April 1 - Financial Times (Kate Allen): "Emerging market investors are showing signs of caution as the hefty pace of debt sales by companies, banks and governments has combined with a negative performance for bond prices since the start of the year. EM syndicated borrowing totalled $382bn in the year to March 23, according to… Dealogic - just $35bn below the record amount issued in the first quarter of 2017. Once last week's deals are finalised, banks expect a record total. 'We are set for a record-breaking Q1,' said Nick Darrant, executive director of fixed income syndicate at JPMorgan. Persistent dollar weakness has buoyed dealmaking in recent months, but flows of money into EM are slowing…"

April 3 - Bloomberg (Natasha Doff): "There's a flipside to the market's biggest 'pain' trade against the dollar: emerging-market gains. Foreign holdings of local-currency debt of developing nations have swelled to near a record $745 billion, according to… Deutsche Bank AG. With much of their buying at the expense of the greenback, according to this metric investors have never been so exposed to a sudden turnaround in the U.S. currency. The trade has been lucrative, handing investors returns of more than 13% in the past year and a 4.7% gain in the first quarter as most risk assets succumbed to losses."

Leveraged Speculator Watch:

April 5 - CNBC (Thomas Franck): "Bill Ackman has seen his hedge fund's assets cut more than in half from their peak above $20 billion in 2015 as institutional investors flee Pershing Square's abysmal returns amid a roaring bull market. Most of the outside investors have departed as restrictions have lifted, a person familiar with the matter told CNBC. The defectors include longtime partner Blackstone Group.

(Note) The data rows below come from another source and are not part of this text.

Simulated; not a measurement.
{"formula": "MnFeSi2O6", "space_group": "C2/c", "property": "orbital make-up of the electronic states", "method": {"name": "r²SCAN+U (U = 1.7 eV on Mn and 2.5 eV on Fe), with Löwdin's projections of the states", "program": "our DFT code", "known_error": "In our tests on eleven compounds of Cr to Ni, VASP's U, which acts on other orbitals than our DFT code's, gave the d states 1 to 9 points more of the valence edge, in one made the lowest empty state another band's, and moved the d states' centre up by up to 0.4 eV and the anion's p down by up to 0.6 in the five where those were compared, while another choice of orbitals often changes a share by 10 to 60% of itself."}, "notes": ["Our DFT code projects the states on free atoms' orbitals, made orthogonal by Löwdin's method, and our own script averages over energy, so counts and shares are approximate.", "A shell's centre is the mean energy of the middle 80% of its filled states, over all its element's atoms, and its marks are the means around their 10% and 90% points. Its count includes its share of the bonds, so a formally empty shell has one too.", "What a shell has below the lowest energy that is counted, as in the 2s bands of N, O and F, is left out, so its count can be short.", "Energies are from the valence-band top, and states are counted down to −12 eV. A shell may have gaps between its marks, so its centre is a mean and needn't be a level. Weight in a distant band can pull a mark far out, and the centre too.", "The U lowers the filled states of the shell that it acts on and raises the empty ones, so these figures depend on its size.", "The shares of the highest filled and the lowest empty state are means over any states that are degenerate with them. Those within 0.3 eV can differ, since a flatter band nearby can outweigh that state.", "The remaining notes are on the crystal's structure and ground state.", "In our tests on oxides, the gap in r²SCAN with a U missed measured ones by 0.5 eV on average, and was about as often too wide as too narrow.", "r²SCAN+U can choose the wrong magnetic order, or give one to a crystal that really has none."], "caution": "Some of these results are doubtful; see the notes after them.", "values": {"filled_shells": {"Mn 3d": {"electrons_per_atom": 5.2, "centre_eV": -2.26, "lower_mark_eV": -5.1, "upper_mark_eV": -0.3}, "Fe 3d": {"electrons_per_atom": 6.2, "centre_eV": -3.21, "lower_mark_eV": -6.0, "upper_mark_eV": -0.3}, "Si 3p": {"electrons_per_atom": 0.9, "centre_eV": -6.09, "lower_mark_eV": -8.3, "upper_mark_eV": -3.3}, "O 2p": {"electrons_per_atom": 5.2, "centre_eV": -4.38, "lower_mark_eV": -7.5, "upper_mark_eV": -2.0}}, "shares_within_0.3_eV_of_the_valence_band_top_percent": {"Fe 3d": 46, "Mn 3d": 28, "O 2p": 22, "Si 3p": 1, "the rest": 3}, "shares_within_0.3_eV_of_the_conduction_band_bottom_percent": {"Fe 3d": 23, "O 2p": 5, "Si 3p": 2, "Mn 3d": 1, "the rest": 70}, "shares_of_the_highest_filled_state_percent": {"Fe 3d": 43, "Mn 3d": 28, "O 2p": 27, "Si 3p": 1, "the rest": 2}, "shares_of_the_lowest_empty_state_percent": {"Fe 3d": 15, "O 2p": 3, "Mn 3d": 1, "the rest": 81}}, "structure": {"cell": {"a": 9.852, "b": 9.311, "c": 5.318, "beta": 109.41}, "sites": [["Mn", "4e", 0, 0.1013, 0.25], ["Fe", "4e", 0, 0.7487, 0.25], ["Si", "8f", 0.1992, 0.4157, 0.2313], ["O", "8f", 0.1213, 0.2646, 0.1258], ["O", "8f", 0.1261, 0.0875, 0.6613], ["O", "8f", 0.1464, 0.5265, 0.9754]], "relaxed_in": "r²SCAN+U (U = 1.7 eV on Mn and 2.5 eV on Fe)", "starting_structure": "a calculated one from the Alexandria database"}, "ground_state": {"method": "r²SCAN+U", "program": "our DFT code", "energy_above_hull_meV_per_atom": 3, "magnetic_order": "antiferromagnetic"}, "notes_on_the_results": {"notes": ["The rest of the states lies in shells that aren't named, such as most elements' outer s, or in no orbital, as between the atoms. At the conduction-band bottom it is so large that the named shells are a poor description. Most metals' empty p shells aren't projected on, so their neighbours' counts and shares take in part of that weight.", "The remaining notes are on the crystal's structure and ground state.", "The crystal's relaxation moved far from the starting structure.", "The electrons with a U may settle in several states, and this is the lowest that a search found in this cell."]}, "run_times": {"this_property": ["Our DFT code, r²SCAN+U single point with density of states (20 atoms, 80 k-points, 891-point k-mesh for the density of states, spin-polarised): 2.0 min on 16 vCPUs (AMD EPYC)."]}}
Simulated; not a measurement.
{"formula": "ScSiTe3", "space_group": "P-31m", "property": "Raman spectrum", "method": {"name": "harmonic modes at Γ, from force constants by displacements in r²SCAN+rVV10, and Born charges and Raman tensors by perturbation theory in r²SCAN, with Placzek's formula for a powder's areas at 532 nm and 300 K, off resonance", "program": "The DFT code, with our own scripts for the modes, their symmetries and their areas", "known_error": "In our tests on 40 insulators, half of 110 measured Raman lines were met within 1.4%, and nine in ten within 7%; the line of largest area was the one that is measured strongest in 8 of 10 crystals (whose spectra we took from memory), and no efficiency was set against a measured one."}, "notes": ["Strongest means of largest area. Widths aren't calculated, and a narrow line may stand taller.", "Only a few kinds of bond are examined in naming a mode's motion, so it may also stretch others.", "The values leave out spin–orbit coupling.", "The remaining notes are on the crystal's structure and ground state.", "Without spin–orbit coupling, a narrow gap in r²SCAN+rVV10 of a compound of Sb, Te, Hg or Tl can be too wide as well as too narrow.", "With spin–orbit coupling a gap in r²SCAN+rVV10 is usually too narrow, so it needn't be nearer the real one than the gap without."], "caution": "Some of these results are doubtful; see the notes after them.", "values": {"lines_allowed_by_symmetry": 8, "strongest_line_cm-1": 148, "strongest_line_percent_of_area": 37, "strongest_line_efficiency_1e-9_per_cm_per_sr": 6600, "total_efficiency_1e-9_per_cm_per_sr": 18000, "lines": [{"frequency_cm-1": 81, "symmetry": "Eg", "area_percent_of_strongest": 17, "kinetic_energy_and_motion": "Te 94%; bends Si₂Te₆ groups"}, {"frequency_cm-1": 82, "symmetry": "Eg", "area_percent_of_strongest": 2, "kinetic_energy_and_motion": "Te 92%; turns Si₂Te₆ groups"}, {"frequency_cm-1": 108, "symmetry": "Eg", "area_percent_of_strongest": 58, "kinetic_energy_and_motion": "Te 94%; bends Si₂Te₆ groups"}, {"frequency_cm-1": 114, "symmetry": "A1g", "area_percent_of_strongest": 76, "kinetic_energy_and_motion": "Te 100%; bends Si₂Te₆ groups"}, {"frequency_cm-1": 148, "symmetry": "A1g", "area_percent_of_strongest": 100, "kinetic_energy_and_motion": "Te 99%; stretches Si–Te symmetrically"}, {"frequency_cm-1": 205, "symmetry": "Eg", "area_percent_of_strongest": 12, "kinetic_energy_and_motion": "Sc 89%; stretches Sc–Te"}, {"frequency_cm-1": 356, "symmetry": "Eg", "area_percent_of_strongest": 1, "kinetic_energy_and_motion": "Si 88%; stretches Si–Te antisymmetrically"}, {"frequency_cm-1": 518, "symmetry": "A1g", "area_percent_of_strongest": 2, "kinetic_energy_and_motion": "Si 99%; stretches Si–Si"}], "optical_modes_by_where_symmetry_allows_them": {"Raman": "3A1g + 5Eg", "infrared": "3A2u + 4Eu", "neither Raman nor infrared": "A1u + 2A2g"}, "mean_electronic_permittivity": 9.35}, "structure": {"cell": {"a": 7.023, "c": 7.161}, "sites": [["Sc", "2c", "1/3", "2/3", 0], ["Si", "2e", 0, 0, 0.1596], ["Te", "6k", 0.3433, 0, 0.2591]], "relaxed_in": "r²SCAN+rVV10", "starting_structure": "a guess, made by putting other elements into another crystal's structure, and relaxing or resizing it with learned potentials"}, "ground_state": {"method": "r²SCAN+rVV10", "program": "dft", "energy_above_hull_meV_per_atom": 0, "magnetic_order": "none"}, "notes_on_the_results": {"notes": ["The line at 114 cm⁻¹ is 76% as strong as the strongest, so the calculation's error could make them change places.", "In the vibration at 148 cm⁻¹, with the largest move of an atom taken as 0.1 Å, the first-order changes of length include +0.06 Å for Si–Si (2.29 Å long), +0.09 Å for Si–Te (2.51 Å long) and −0.03 Å for Sc–Te (2.96 Å long).", "With a least direct gap of only 1.19 eV in r²SCAN+rVV10, the Raman strengths are rough, and in our test a gap of 1.2 eV gave ZnO the wrong strongest line. They grow fast as a gap narrows, so any error in the gap shows in them, and a laser of 2.33 eV that is near the real gap, or above it, gives other strengths, by resonance.", "A separate calculation of its harmonic spectrum, by frozen waves, found no imaginary mode at its own wavevectors."]}, "run_times": {"this_property": ["r²SCAN+rVV10 finite-difference Γ-point phonons with their ground state (10 atoms, 81 k-points): 59 s on 16 vCPUs (AMD EPYC).", "r²SCAN DFPT permittivity and Born charges with their ground state (10 atoms, 81 k-points, further k-points of its own for the field's response): 32 s on 16 vCPUs (AMD EPYC).", "r²SCAN DFPT Raman tensors and χ⁽²⁾ with their ground state (10 atoms, 4×4×4 k-mesh, 8×8×8 k-mesh for the density and further k-points of its own for the field's response): 4.0 min on 16 vCPUs (AMD EPYC).", "Together these used 89 vCPU-minutes."]}}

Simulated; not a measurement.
{"formula": "Cs3Pr2PmS6", "space_group": "C2/m", "property": "refractive index and optical absorption", "method": {"name": "r²SCAN+rVV10 by independent particles, moved to HSE06's gap, without excitons, local fields, phonons or spin–orbit coupling", "program": "our DFT code", "known_error": "We have no test with 4f electrons held in the core, and in our tests on 54 other crystals with direct gaps over 1.2 eV, it missed the refractive index measured below the gap by 3% on average."}, "notes": ["The 4f electrons of Pr and Pm are held in the core, so every transition from or to them is missing, and the real crystal can absorb light below these onsets.", "The onsets share the error of HSE06's gap. In our tests on six semiconductors with 4f electrons in the core, HSE06's gap was narrower than the measured one, mostly an edge of absorption, by 0.35 eV on average and by up to 0.6.", "Coordinates of k are in the reciprocal axes of the conventional cell.", "The remaining notes are on the crystal's structure and ground state.", "Pr and Pm are calculated as trivalent, with their 4f electrons held in the core, so those moments and levels are left out. Their PAW files are pslibrary's, regenerated with an added f projector that was set by agreement with VASP.", "The gap in r²SCAN+rVV10 is usually too narrow, but the 4f levels that are left out, above all Pr's and Tb's, can really lie inside a wide gap, and make the real one narrower still."], "structure": {"cell": {"a": 7.309, "b": 12.66, "c": 8.42, "beta": 106.81}, "sites": [["Cs", "2a", 0, 0, 0], ["Cs", "4g", 0, 0.3327, 0], ["Pr", "4h", 0, 0.1667, 0.5], ["Pm", "2d", 0, 0.5, 0.5], ["S", "4i", 0.2336, 0, 0.6893], ["S", "8j", 0.2278, 0.3352, 0.6891]], "relaxed_in": "r²SCAN+rVV10", "starting_structure": "a calculated one from the Alexandria database"}, "values": {"refractive_index_at_long_wavelengths": 2.18, "electronic_permittivity": 4.74, "refractive_index_at_589_nm": 2.29, "refractive_index_at_589_nm_by_polarisation": {"perpendicular to the ab plane": 2.22, "along b": 2.32, "along a": 2.32}, "birefringence_at_long_wavelengths": 0.078, "birefringence_at_589_nm": 0.1, "abbe_number": 13, "onset_of_direct_absorption_at_1_per_μm_eV": 3.38, "onset_above_band_gap_eV": 0.38, "onset_of_direct_absorption_at_10_per_μm_eV": 3.54, "direct_absorption_at_589_nm_per_μm": 0, "efficiency_of_an_ideal_solar_cell_0.5_μm_thick_by_direct_absorption_percent": 1.6}, "ground_state": {"method": "r²SCAN+rVV10", "program": "our DFT code", "energy_above_hull_meV_per_atom": 3, "magnetic_order_without_4f_moments": "none"}, "notes_on_the_results": {"notes": ["Every transition is moved up by 0.62 eV, which makes the least direct gap 3.25 eV, as in HSE06. The band gap in HSE06 is 3.00 eV, and without phonons nothing is absorbed between the two.", "The transition across r²SCAN+rVV10's least direct gap, at a point near k = (0.5, 0.39, −0.5), is forbidden or nearly so: its Kane energy 2|p|²/m is under 0.01 eV. The first transition at that point whose mean Kane energy is 1 eV or more lies 0.18 eV higher.", "The polarisations' onsets lie close together: their spread, from where one reaches 1 per μm to where all do, is 0.03 eV.", "Up to 10 eV, the mean ε₂, smoothed by 0.1 eV, has peaks of 5.3 at 4.4 eV and 9.1 at 7.5 eV.", "Sunlight (AM1.5G) offers 1.9 mA/cm² above the band gap of 3.00 eV, of which a film 500 nm thick on a mirror, with no reflection at its front, absorbs 0.7 by direct transitions. With only the radiative loss of a perfect absorber with that gap, a film's efficiency would be 1.6%."]}, "run_times": {"this_property": ["Our DFT code, HSE06 single point with band energies (12 atoms, 30 k-points, bands at 7 k-points): 4.5 min on 16 vCPUs (Intel Xeon).", "Our DFT code, r²SCAN+rVV10 single point with independent-particle optics (12 atoms, 48 k-points, 129 bands, k·p interpolation between the k-points): 1.9 min on 4 vCPUs (Intel Xeon).", "Our DFT code, r²SCAN+rVV10 single point with independent-particle optics (12 atoms, 48 k-points, 1 k-point for the optics, 43 empty bands): 35 s on 4 vCPUs (Intel Xeon).", "Together these used 82 vCPU-minutes."]}}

Pushing them out the door is an 8.6% negative return this year through the end of March, which followed a 4% losing return in 2017."

Geopolitical Watch:

April 2 - Reuters (Jeanny Kao): "Taiwan's government said… that China was stirring up its media to threaten the self-ruled island after a major state-run newspaper said China should issue an international arrest warrant for Taiwan's premier for his comments on independence. Taiwan is one of China's most sensitive issues. The island is claimed by Beijing as its sacred territory and China has never renounced the use of force to bring under Chinese control what it considers to be a wayward province."

April 5 - Reuters (Michelle Nichols): "Russia told Britain at the United Nations Security Council on Thursday that 'you're playing with fire and you'll be sorry' over its accusations that Moscow was to blame for poisoning a former Russian spy and his daughter."